I remembered today, and verified in my chat logs, that I was using the phrase "federated GitHub replacement" in 2010. Maybe in 2017, the year of federated everything, this is a thing we can have? At core I just want to be able to fork a repo from another site, have upstream be able to discover which forks exist, and perhaps be able to create cross-site pull requests.

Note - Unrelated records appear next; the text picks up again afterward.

Relaxed structures from a DFT study of the intrinsic stacking fault on (111) in a random zinc-blende Al0.5In0.5As alloy

They can include metastable forms and reference structures, such as a clean host or a free molecule. Learned potentials proposed many of the starting structures, and made any amorphous part.

The alloy (36 Al, 72 As and 36 In atoms), relaxed in r2SCAN:
144
Lattice="12.4909 -7.2116 0 0 14.4232 0 2.0818 1.2019 20.4206" pbc="T T T"
Al 2.145 1.215 0.358
In 6.156 1.2 0.363
In 10.352 1.218 0.433
Al 8.247 4.847 0.36
In 12.487 4.845 0.356
In 10.367 8.421 0.392
Al 4.209 11.991 0.429
Al 8.288 -2.456 0.492
In 0.067 4.816 0.45
Al 4.204 4.795 0.466
In 2.18 8.403 0.469
Al 6.28 8.396 0.47
As 2.188 1.293 2.839
As 8.145 4.869 2.835
As 4.192 11.846 2.897
As 8.441 -2.482 2.967
As 6.076 1.225 2.974
As 4.149 4.82 2.974
As 12.451 4.785 2.963
As 6.28 8.396 2.965
As 10.299 8.512 3.016
As 12.553 -2.219 3.069
As 10.369 1.078 3.058
As 2.238 8.313 3.087
In 12.517 -4.74 3.793
In 6.269 -1.244 3.84
In 8.238 2.425 3.809
Al 4.151 2.473 3.808
Al 6.178 6.038 3.789
In 10.301 6.02 3.789
Al 4.236 9.539 3.803
In 2.127 13.239 3.759
Al 10.421 -1.258 3.854
In 12.541 2.323 3.875
Al 2.151 5.996 3.912
Al 8.268 9.623 3.85
As 10.419 -1.378 6.341
As 4.296 2.503 6.301
As 6.129 6.081 6.3
As 4.17 9.496 6.288
As 12.509 -4.704 6.411
As 8.243 2.372 6.43
As 2.098 5.965 6.425
As 10.363 6 6.395
As 8.147 9.671 6.35
As 2.139 13.262 6.381
As 6.359 -1.113 6.475
As 12.619 2.289 6.491
Al 8.329 -2.414 7.188
Al 12.506 -2.407 7.218
In 10.394 1.11 7.245
Al 6.238 1.247 7.238
Al 4.185 4.819 7.197
Al 2.173 8.342 7.206
Al 6.172 8.394 7.191
In 10.353 8.474 7.25
In 4.231 11.958 7.247
In 2.162 1.293 7.279
In 8.231 4.83 7.334
In 12.515 4.797 7.27
As 8.312 -2.422 9.649
As 12.483 -2.524 9.707
As 6.238 1.328 9.734
As 4.304 4.734 9.7
As 6.118 8.309 9.702
As 2.193 8.456 9.686
As 2.141 1.339 9.905
As 10.29 1.269 9.86
As 12.398 4.897 9.882
As 10.505 8.36 9.884
As 4.146 11.897 9.869
As 8.338 4.845 9.982
Al 12.517 -4.828 10.643
Al 4.221 2.439 10.616
In 2.131 5.97 10.562
Al 6.238 5.989 10.59
Al 4.174 9.571 10.649
In 8.271 9.563 10.594
In 6.243 -1.159 10.659
In 10.397 -1.219 10.673
Al 8.274 2.442 10.652
In 12.519 2.405 10.661
Al 10.407 6.039 10.694
In 2.082 13.269 10.755
As 6.214 5.993 13.049
As 12.477 -4.928 13.12
As 4.187 2.28 13.08
As 8.347 2.278 13.119
As 10.552 6.071 13.147
As 4.134 9.755 13.148
As 1.956 6.04 13.186
As 8.163 9.705 13.204
As 6.23 -1.178 13.31
As 10.375 -1.094 13.306
As 12.64 2.359 13.288
As 2.101 13.244 13.388
Al 12.466 0.017 14.017
In 2.096 3.56 14.039
In 10.441 3.596 14.048
In 8.34 7.212 14.007
In 4.133 7.255 14.025
Al 6.173 10.869 14.012
In 10.388 -3.622 14.051
Al 4.173 0.011 14.055
Al 8.279 -0.002 14.058
In 6.258 3.56 14.064
Al 12.53 7.22 14.095
Al 2.097 10.866 14.063
As 12.453 -0.022 16.453
As 8.173 0.067 16.523
As 4.154 0.179 16.524
As 6.202 10.775 16.465
As 1.946 10.923 16.527
As 4.189 7.055 16.643
As 8.461 7.116 16.631
As 12.522 7.265 16.611
As 10.402 -3.774 16.664
As 2.23 3.553 16.678
As 6.295 3.612 16.721
As 10.381 3.741 16.688
In 12.52 -2.441 17.443
Al 2.104 1.223 17.43
Al 6.193 1.231 17.439
In 10.358 1.214 17.43
Al 12.437 4.898 17.415
In 2.073 8.434 17.375
In 4.141 12.102 17.382
In 8.299 -2.408 17.466
Al 4.238 4.748 17.498
Al 8.322 4.824 17.491
Al 10.435 8.334 17.468
In 6.311 8.351 17.474
As 6.134 1.084 19.919
As 2.182 1.318 19.905
As 12.352 4.898 19.899
As 10.305 8.369 19.942
As 12.405 -2.305 20.05
As 10.351 1.044 20.049
As 4.317 4.767 19.978
As 8.305 4.902 19.96
As 2.108 8.467 19.975
As 4.289 12.066 20.005
As 6.401 8.335 20.102
As 8.33 11.978 20.125

The alloy (36 Al, 72 As and 36 In atoms), relaxed in r2SCAN:
144
Lattice="12.4909 -7.2116 0 0 14.4232 0 -2.0818 1.2019 20.4225" pbc="T T T"
Al 2.132 1.206 0.336
In 6.155 1.202 0.409
In 10.357 1.21 0.402
Al 8.256 4.842 0.36
In 10.376 8.419 0.381
Al 4.196 11.996 0.421
In 0.004 12.06 0.373
Al 8.293 -2.441 0.481
In 0.051 4.809 0.46
Al 4.193 4.792 0.462
In 2.179 8.413 0.458
Al 6.268 8.409 0.486
As 2.17 1.273 2.81
As 8.172 4.857 2.832
As 4.169 11.855 2.886
As 10.332 -5.911 3.002
As 8.459 -2.459 2.95
As 10.383 1.065 3.019
As 6.087 1.221 3.034
As 4.135 4.814 2.965
As 6.266 8.42 2.989
As -0.018 12.004 2.986
As 0.043 4.983 3.085
As 2.235 8.331 3.076
Al 6.185 6.028 3.728
Al 8.304 -4.782 3.792
In 6.262 -1.284 3.834
In 2.138 -1.17 3.821
In 8.283 2.411 3.827
In 0.049 2.467 3.832
Al 4.107 2.455 3.782
In 10.319 6.029 3.799
Al 4.203 9.572 3.84
Al 10.42 -1.238 3.898
Al 2.132 6.015 3.876
In 0.036 9.53 3.866
As 6.218 6.008 6.201
As 8.328 -4.684 6.262
As 4.064 2.364 6.264
As 4.007 9.672 6.342
As 10.408 -1.248 6.42
As 8.446 2.307 6.449
As 10.44 6.034 6.41
As 1.986 6.077 6.361
As 6.261 -1.371 6.469
As 2.209 -1.104 6.466
As 0.154 2.486 6.463
As -0.007 9.486 6.482
Al 8.352 -2.432 7.227
Al 10.454 1.119 7.248
In 6.209 1.156 7.211
Al 0.021 4.833 7.231
Al 2.044 8.389 7.236
In 6.216 8.456 7.189
Al 4.161 11.999 7.211
In 10.435 -5.916 7.251
Al 2.124 1.242 7.266
In 4.125 4.808 7.258
In 8.307 4.803 7.255
In 0.069 11.991 7.277
As 8.323 -2.549 9.712
As 10.493 1.236 9.719
As 0.133 4.749 9.726
As 1.968 8.309 9.735
As 4.131 11.99 9.667
As 2.1 1.33 9.753
As 6.115 1.277 9.834
As 6.352 8.344 9.835
As 10.452 -5.869 9.885
As 4.19 4.836 9.924
As 8.218 4.895 9.867
As -0.02 11.915 9.895
In 6.231 -1.218 10.643
In 10.443 -1.248 10.589
Al 0.055 2.437 10.596
Al 2.093 5.982 10.582
In 4.13 9.549 10.601
Al 0.004 9.575 10.647
Al 8.347 9.578 10.649
In 2.08 -1.155 10.685
In 8.33 2.409 10.668
Al 4.123 2.452 10.663
Al 6.236 6.036 10.683
In 10.39 6.065 10.747
As 2.065 5.983 13.043
As 0.019 2.274 13.065
As 4.185 2.285 13.126
As 6.381 6.073 13.138
As 8.302 9.49 13.123
As -0.03 9.755 13.147
As 10.28 -1.174 13.205
As 4.008 9.699 13.209
As 2.068 -1.178 13.328
As 6.212 -1.091 13.285
As 8.467 2.363 13.291
As 10.419 6.033 13.383
In 10.421 -3.661 14.033
Al 8.295 0.02 14.018
In 4.178 7.209 14.022
In -0.02 7.25 14.014
Al 2.013 10.864 14.011
Al 0.005 0.011 14.052
Al 4.121 0 14.056
In 2.087 3.555 14.065
In 6.274 3.605 14.057
Al 10.422 3.654 14.058
Al 8.357 7.217 14.095
In 6.223 10.811 14.056
As 8.288 -0.017 16.453
As 4.015 0.067 16.521
As -0.004 0.18 16.519
As 10.276 3.708 16.522
As 2.046 10.773 16.466
As 0.037 7.051 16.633
As 4.303 7.113 16.645
As 8.355 7.265 16.61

@jamey it would be easy, as complex websites go, since git itself already works this way, all that has to happen is for someone to care enough to build it
@jamey yeah, or tbh it could even use the ostatus protocol and have servers auto-discover each other when you clone from one server to another. i wonder if you could also take the existing UI code from an open source github replacement like gitlab, and just build the federation stuff (which would be a relatively small piece of the complexity overall) into that
@jamey oh i never said it would be completely trivial, just that the federation wouldn't really be the hard part. github has steadily grown a lot of really useful features over the decade it's been a thing, and it would be painful to replace it with something that lacks the one you use
@morganastra I totally agree that such a thing should be designed as an incremental improvement for existing tools. If the design winds up being something that is technically difficult for GitHub/GitLab/et al to just add to their existing stuff, then it will fail. (I speculate that GitHub might still refuse to implement it for business reasons, but that's a very different problem!)
@morganastra I definitely think pull requests for GitLab, and probably cgit and the like as well, would be in order! Coercing GitHub themselves into implementing the spec would be a neat trick.
Integrating OStatus might be a good idea, but it seems a little weird to me that some of the events we care about ("new commit pushed", "new tag", etc) go via git protocol instead. Or would you duplicate the metadata in OStatus?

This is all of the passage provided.